Evergreen nestled on a hill.
Surrounded by buildings,
Surrounded by snow,
But evergreen still.

I find wireless networks here....pay as you go how weird is that....they all ready have a corner on the market for internet here....all pay as you go....ahh well they cant charge me to use my computer....this internal dialog is getting stronger in me...I see something and I have an opinion about it....not a firm one but there is an opinion.
..Hmm maybe I need to walk some more
  Need a better place to sit then this. Moving on...to the next place...let’s see how much walking I can do today…

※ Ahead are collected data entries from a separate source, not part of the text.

bare Mo(110), ordered monolayer of the carboxylic acid C11H5F17O2 (R-COOH → RCOO* + ½ H2, R = 1H,1H,2H,2H-perfluorodecyl) by r2SCAN+rVV10 on rev-vdW-DF2 geometries (remark: this kind of calculation missed its lab check; at one density or more, a carboxylate has bent over, and binds through its carbon too) -> packing density with the lowest energy per molecule (out of 2.38, 2.86 and 3.58) 2.38 molecules/nm²
GaInZnO<sub>4</sub> in R3m, Ti incorporated on the In sublattice (Ti<sub>In</sub>), ordered host, defect charge +1, defect density 1E20/cm³, carrier scattering of phonons omitted, direction-averaged by r2SCAN + T-matrix and Boltzmann transport (remark: this method missed its lab check on dopants that give free carriers; the defect's scattering is probably a little low; the change in the bonds probably reaches beyond the atoms calculated; the real, disordered material conducts heat much less well) -> lattice thermal conductivity at 300 K (free paths limited by boundaries to 20 nm) 5.26 W/(m K), lattice thermal conductivity at 300 K (free paths limited by boundaries to 100 nm) 9.14 W/(m K), lattice thermal conductivity at 300 K (free paths limited by boundaries to 1000 nm) 15.5 W/(m K)
amorphous Ga-Zn oxide (Ga:Zn = 5:1), O vacancy holding one H (charge 0; as H on metal; the missing O was bonded to 3 Ga; nearest metals Ga at 1.8 Å, Ga at 1.9 Å, Ga at 2.3 Å, Ga at 2.9 Å and Ga at 3.3 Å) by DFT-r2SCAN (remark: not checked against measurements; a learned potential made the glass; this form is never the stable one in HSE06) -> standard deviation of the whole ESR pattern from In, Ga and H hyperfine splittings 70.1 mT, standard deviation of the whole ESR pattern from In, Ga and H hyperfine splittings (without the nucleus that adds most) 25.6 mT, participation ratio of the spin (as a share of a cell of about 170 atoms) 0.043
Si<sub>0.5</sub>Ge<sub>0.5</sub>(100)-(2×1) with the dangling bond of every dimer atom saturated by one H, C atom (in C2H5Zn; bonded to 2 H, C and Zn) of reacted ZnEt2 (split into C2H5Zn (on Ge) and C2H5 (on Si)), adsorbate coverage of 0.82 per nm² by r2SCAN on r2SCAN+rVV10 geometries (remark: one random arrangement of the alloy; other products may be lower) -> Bader charge of C (ground state) -0.26 e
N2 adsorbed on Si-terminated tetragonal MoSi2(112) precovered with 16.9 Si per nm², 1.24 nm² cell by rev-vdW-DF2 (remark: the surface itself rearranges; the layer rearranges into a lower form than its reference; the layer has a lower arrangement that the search missed) -> N-N bond length within the adsorbate 1.10 Å
gas-phase ion-pair formation e⁻ + Si(O)Me → SiMe⁺ + O⁻ + e⁻ by PBE0-D3(BJ)//ωB97X-D3(BJ) (remark: not checked against measurements) -> thermochemical threshold energy at 0 K 11.73 eV
Si<sub>27</sub>C<sub>18</sub>O<sub>45</sub>H<sub>54</sub> supercell representing low-k OSG (SiCOH) with 2 terminal methyls per 3 Si, one H2O molecule, in the limiting constriction of one cell, whose centre lies 2.37 Å from the nearest atom of the undistorted network, shortest contact 2.08 Å for H···H by transition-state theory on r2SCAN+rVV10 (remark: not checked against measurements; the glass is a bond-switching model; may hold only below about 10^5 Pa; a lower path may be missing; uncertain by an order of magnitude or more; a real film may be far more permeable) -> log10 of the permeability in mol/(m s Pa) (that cell's, dilute gas, 25 °C) -11.0
free pair of neutral zinc and yttrium atoms, lowest-lying state found, unrestricted orbitals by scalar-relativistic LDA (remark: unlike r2SCAN's) -> net number of unpaired spins (0.6 Å apart) 3, net number of unpaired spins (1.2 Å apart) 1, net number of unpaired spins (1.3 Å apart) 1, net number of unpaired spins (1.4 Å apart) 1, net number of unpaired spins (2.6 Å apart) 1
HfO<sub>2</sub>:Nd (Pca2₁, 12.5% cation-site substitution, 3.12% of O sites vacant for charge balance), fully relaxed, one Hf<sub>28</sub>Nd<sub>4</sub>O<sub>62</sub> SQS, uniform shift-across (SA) switching path through Pbcm, O passing through the cation planes by HSE06 on r2SCAN+rVV10 geometries (remark: the polar phase is strongly distorted; includes an atom's hop to another site; 4f levels left out) -> calculated band gap (at the transition state) 4.66 eV
the reaction CHCHCHCHCO* → CCHCHCHCO* + H* on Co(0001) by optB88-vdW//rev-vdW-DF2 (remark: the same calculation in rev-vdW-DF2 missed its lab check) -> activation barrier from the adsorbed reactant 0.42 eV
a free-standing (112) film of 8 cation layers cut from tetragonal (P42/nmc) Hf0.5Zr0.5O2, indexed on a 3.6 × 3.6 × 5.2 Å cell, Hf and Zr in alternate planes, in-plane lattice relaxed, with areas as cut, bare by r2SCAN+rVV10 (remark: not checked against measurements; the film left that phase as it relaxed, and what it became depends on the search) -> mean bond length in cation layer 1 (counted from the surface, mean of both faces) 2.070 Å, mean bond length in cation layer 2 (counted from the surface, mean of both faces) 2.134 Å, mean bond length in cation layer 3 (counted from the surface, mean of both faces) 2.137 Å, mean bond length in cation layer 4 (counted from the surface, mean of both faces) 2.142 Å
gaseous RuCpMe(CO)2, name: dicarbonyl(cyclopentadienyl)(methyl)ruthenium by PBE0-D3(BJ)//ωB97X-D3(BJ) (remark: not checked against measurements) -> vertical ionization energy 8.16 eV, adiabatic ionization energy 7.76 eV, adiabatic electron affinity 0.18 eV, anion vertical detachment energy 1.06 eV
c-[C(C(C)(CH<sub>3</sub>))CHCHC(C)CHCH]* → c-[C(C(C)(CH<sub>3</sub>))CHCC(C)CHCH]* + H* on Ru(10-11) by rev-vdW-DF2 (remark: this method missed its lab check) -> activation barrier from the adsorbed reactant 0.73 eV
Al(C<sub>2</sub>H<sub>5</sub>)<sub>3</sub>* dissociation to Al(C<sub>2</sub>H<sub>5</sub>)<sub>2</sub>* and C<sub>2</sub>H<sub>5</sub>* on the Al-terminated RuAl(100) surface at a precoverage of 15.8 O nm⁻², simulation cell of 1.07 nm² in the surface plane by harmonic transition-state theory on RPBE//rev-vdW-DF2 (remark: the surface itself rearranges; an adsorbed state may be short-lived; it may split as it lands; may include a further rebuilding of the surface; may be too fast, as any rise to the separated fragments isn't counted) -> log10 of the forward rate constant in s⁻¹ (200 °C) 11.8, log10 of the forward rate constant in s⁻¹ (300 °C) 11.9, log10 of the forward rate constant in s⁻¹ (400 °C) 12.0
gas-phase dissociative ionization e⁻ + CF2CFCF2 → CF2=C=CF2⁺ + F + 2 e⁻, parent molecule: pentafluoroallyl radical by r2SCAN-D4//ωB97X-D3(BJ) (remark: not checked against measurements) -> thermochemical threshold energy at 0 K 12.66 eV
boron-doped wurtzite Al<sub>0.75</sub>Sc<sub>0.25</sub>N (8.33% of cation sites), (0001)-oriented film at +2% biaxial strain, single Al<sub>32</sub>Sc<sub>12</sub>B<sub>4</sub>N<sub>48</sub> special quasirandom structure, lowest unconstrained polarization-switching path found for 48 formula units by r2SCAN+rVV10 -> volume per cation site (at the transition state) 22.27 Å³, c/a ratio (at the transition state) 1.471, calculated band gap (at the transition state) 2.85 eV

  The break water is such an awesome sight when the waves are rolling in.  the way they crash and send water flying everywhere...but somehow I walk through them knowing on my mind that they will not touch me...I stand in the shelter from the wind at the end and just sit and watch the waves roll by....what an awesome sight....how much power in such a benign appearance.....after the last couple weeks I have a far greater appreciation for waves....well the man says that is ten to twelve...time for lunch.  What a beautifully cold day....like the feeling after saying something hurtful so someone you love....maybe even colder than that.

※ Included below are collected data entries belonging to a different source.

Task: estimate the HSE06+D3 result for trifluorophosphine (space group R3m).
Answer: heat of formation -2.43 eV/atom

Q: What does DFT (r2SCAN) give for ScHfTi (space group P-6m2)?
A: The spin polarization of the current (negative for minority spin) is 0.00 %, the min. plasma freq. over all directions is 2.27 eV, the maximum plasma frequency over all directions is 3.31 eV, the resistivity–MFP product is 18.5 10⁻¹⁶ Ω m², the resistivity–mean free path product along the most favorable axis is 12.9 10⁻¹⁶ Ω m² and the highest ρλ among the transport axes is 23.6 10⁻¹⁶ Ω m².

Task: estimate the r2SCAN+U result for CsVO₂ (space group I4̄2d).
Answer: crystal density 4.74 g/cm^3 and energy above the lowest-energy combination of other phases 111 meV per atom

Task: estimate the DFT (r2SCAN) result for Ti3Sn11O7 (space group P21).
Answer: average volume per atom 23.4 Å³ per atom

Task: estimate the r2SCAN+rVV10 result for ordered Mg₀.₇₅Cd₀.₂₅Po (space group I4̄2m).
Answer: κL along a at 300 K (BTE, r2SCAN) 3.01 W/mK, κph(300 K) parallel to b from the Peierls–Boltzmann equation at the r²SCAN level 3.01 W/mK, lattice thermal conductivity along the c axis at 300 K (BTE, r2SCAN) 2.99 W/mK, cutoff MFP giving half of the total lattice thermal conductivity at 300 K by the BTE with the r2SCAN meta-GGA 154.8 nm, average lattice thermal conductivity κL at 300 K without isotope scattering (Boltzmann transport equation, r2SCAN) 3.02 W/mK and 4ph share of heat-carrying phonon scattering at T = 300 K in vdW-corrected r2SCAN 29 %

Q: What does DFT (r2SCAN) give for ScTaO4 (space group Cmmm)?
A: The energy above the lowest-energy combination of other phases is 52 meV per atom.

Q: What does hybrid DFT (HSE06) give for BeCo₂O₄ (space group Fd3̄m) (temperature: 300)?
A: The phonon thermal conductivity along c at 300 K from Boltzmann transport calculations with the HSE06 hybrid functional is 75.96 W/mK.

Task: estimate the r2SCAN+rVV10 result for KBa₃Hf₂Nb₂O₁₂ (space group P4/mmm).
Answer: b-axis plasma energy ħω_p 2.53 eV, plasma energy along the c direction 0.23 eV and maximum plasma frequency over all directions 2.53 eV

Task: estimate the DFT (r2SCAN) result for the (312) surface plane of CuAl2-type Ta₂Ni (space group I4/mcm) (spin polarization neglected).
Answer: surface energy σ 2.93 J/m²

Task: estimate the r2SCAN+U, with HSE06's ε∞ result for trirutile Ta₂VO₆.
Answer: maximum phonon frequency ω_max at Γ (with NAC) 850 cm⁻¹ and largest principal refractive index 2.51

In experiments on CdCl2 (R-3m), the volume is 24.94 Å³/atom (diffraction).
Task: estimate the HSE06+D3 result for cadmium(II) chloride (space group R3̄m).
Answer: average volume per atom 24.4 Å³ per atom

Task: estimate the DFT (r2SCAN) result for the (100) surface plane of ZGP (space group Pna2₁).
Answer: surface energy σ 0.79 J/m²

Q: What does DFT (r2SCAN) give for the (001) surface plane of Na₂Cd₃GeTe₃Se₃ (space group P1)?
A: The surface energy σ is 0.23 J/m².

Task: estimate the phonons at Γ and the response to a field (r2SCAN+rVV10) result for rhombohedral Bi2Te3 (space group R-3m) (temperature: 600, bands: hse06, carriers: holes, doping: 19).
Answer: AMSET input static dielectric constant ε0 73.5 and effective polar optical phonon energy ħω_po 16 meV

Task: estimate the hybrid DFT (HSE06) result for BaBi₃Ge₃As₅O₂₄ (space group P3).
Answer: theoretical bandgap 3.69 eV

Task: estimate the DFT-PBEsol result for CaLaAlSi₂ (space group Pnma).
Answer: theoretical bandgap 0.00 eV

Q: What does r2SCAN+rVV10 give for magnesium indium selenide (space group R3̄m)?
A: The theoretical bandgap is 0.85 eV.

Q: What does DFT (r2SCAN) give for Na₂LiAu₂Sn₂ (space group P4̄m2)?
A: The width of the transparency window above the lowest plasmon is 0.00 eV, the hyperbolic window width ΔE is 0.00 eV, the CIELAB chroma is 51, the color coordinate L* is 81, the CIE a* is 5 and the b* is 51.

Q: What does r2SCAN+rVV10 give for the (0001) surface of Cu2VTe2 (space group P-3m1)?
A: The surface energy σ is 0.38 J/m².

Task: estimate the strained cells' stresses (r2SCAN) result for half-Heusler titanium cobalt antimonide (space group F4̄3m).
Answer: longitudinal modulus used as AMSET input 267 GPa

Task: estimate the Boltzmann equation in the hybrid HSE06 result for Li₆TaSe₄Br₃ (space group R3) (temperature: 300).
Answer: average κL at 300 K (HSE06, BTE) 2.34 W/mK, LTC in the most thermally resistive direction at 300 K from the phonon Boltzmann equation at the HSE06 level 2.31 W/mK, κL,max/κL,min at 300 K (HSE06, BTE) 1.02, mean fractional phonon linewidth ⟨Γ/ω⟩ at T = 300 K from HSE06 2.8 % and wave-like tunneling fraction of κL at 300 K from the Boltzmann transport equation with HSE06 6.10 %

Task: estimate the r2SCAN+U with the gap of HSE06, with independent particles result for Ni₅Pd₃O₁₂ (space group R3) (gap: HSE06, wavelength: 328, period: 90, width: 27, height: 135).
Answer: index of refraction of the film at 328 nm 3.32 and film k at 328 nm 1.89

Q: What does r2SCAN+rVV10 give for ordered Mg₀.₁₂₅Cd₀.₈₇₅Te₂ (space group R3̄)?
A: The heat of formation is -0.36 eV/atom.

Q: What does HSE06+D3 give for baddeleyite titania?
A: The net magnetization is 0.00 μB per atom.

Task: estimate the r2SCAN+U result for YCrGeO₅ (space group Pbam).
Answer: net magnetization 0.00 μB per atom

Q: What does DFT (r2SCAN) give for Ag2AuSb (space group I4/mmm)?
A: The shear modulus of elasticity is 12 GPa and the modulus of elasticity is 35 GPa.

Q: What does r2SCAN+rVV10 give for Pd₂Se₃ (space group Pmmn)?
A: The net magnetization is 0.00 μB per atom.

Task: estimate the r2SCAN, harmonic result for Ta₄PtP (space group P4/mcc) (element: Pt).
Answer: r2SCAN-calculated lowest optical vibrational frequency at Γ (minus sign for imaginary modes) 65 cm⁻¹, r2SCAN wavenumber of the highest optical mode at Γ excluding the non-analytical term 384 cm⁻¹, r2SCAN minimum phonon frequency ω_min over cell-doubling modes (< 0 if imaginary) 30 cm⁻¹, frequency of the most unstable phonon mode from r2SCAN (negative, or 0 if all modes are stable) 0 cm⁻¹, maximum phonon frequency (r2SCAN) 384 cm⁻¹ and mean vibrational frequency from the r²SCAN functional 160 cm⁻¹

Q: What does DFT (r2SCAN) give for Tb₂NiZnGe₂H₄ (space group P6̄m2) (remark: 4f moments left out)?
A: The net magnetization is 0.00 μB per atom.

As measured, Ca3BiN (Pm-3m) has a volume of 23.36 Å³/atom (diffraction).
Q: What does DFT (r2SCAN) give for cubic antiperovskite Ca₃BiN?
A: The average volume per atom is 23.3 Å³ per atom.

Q: What does DFT (r2SCAN) give for the (110) surface plane of NiIr₃ (space group Pm3̄m)?
A: The E_vac − EF is 5.00 eV.

Task: estimate the vdW-DF-cx result for Na₄Ca₂LaN₂ (space group P3̄m1).
Answer: net magnetization 0.00 μB per atom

“I’ll have the new England clam chowder” he said over the hum of the wind....it was a cold day....a cold winters day. It had snowed the day before and people where weary of gonig out in the snow...heck this is Victoria it does not snow here.  But yesterday it did. And did it ever snow...leaving a mess of slush and ice behind.  I notice a dent in a car as I see another car sliding in the parking lot.  All the while I am hearing the people behind me talking about the issues of today and tomorrow.  Hot air ballooning and Cadillac escalades.  Of hopes and dreams....why write about them they sound old and dead...but I am feeling old and dead myself these days...I need a reason to keep going. Even if it is just to go for a walk.  The Pilot Boat has powered up...no doubt to leave a pilot in the wheel house of some transport ship entering the straight....I am getting a chill now...but it was a good sandwich...maybe I should have tried the clam chowder too.....maybe next time.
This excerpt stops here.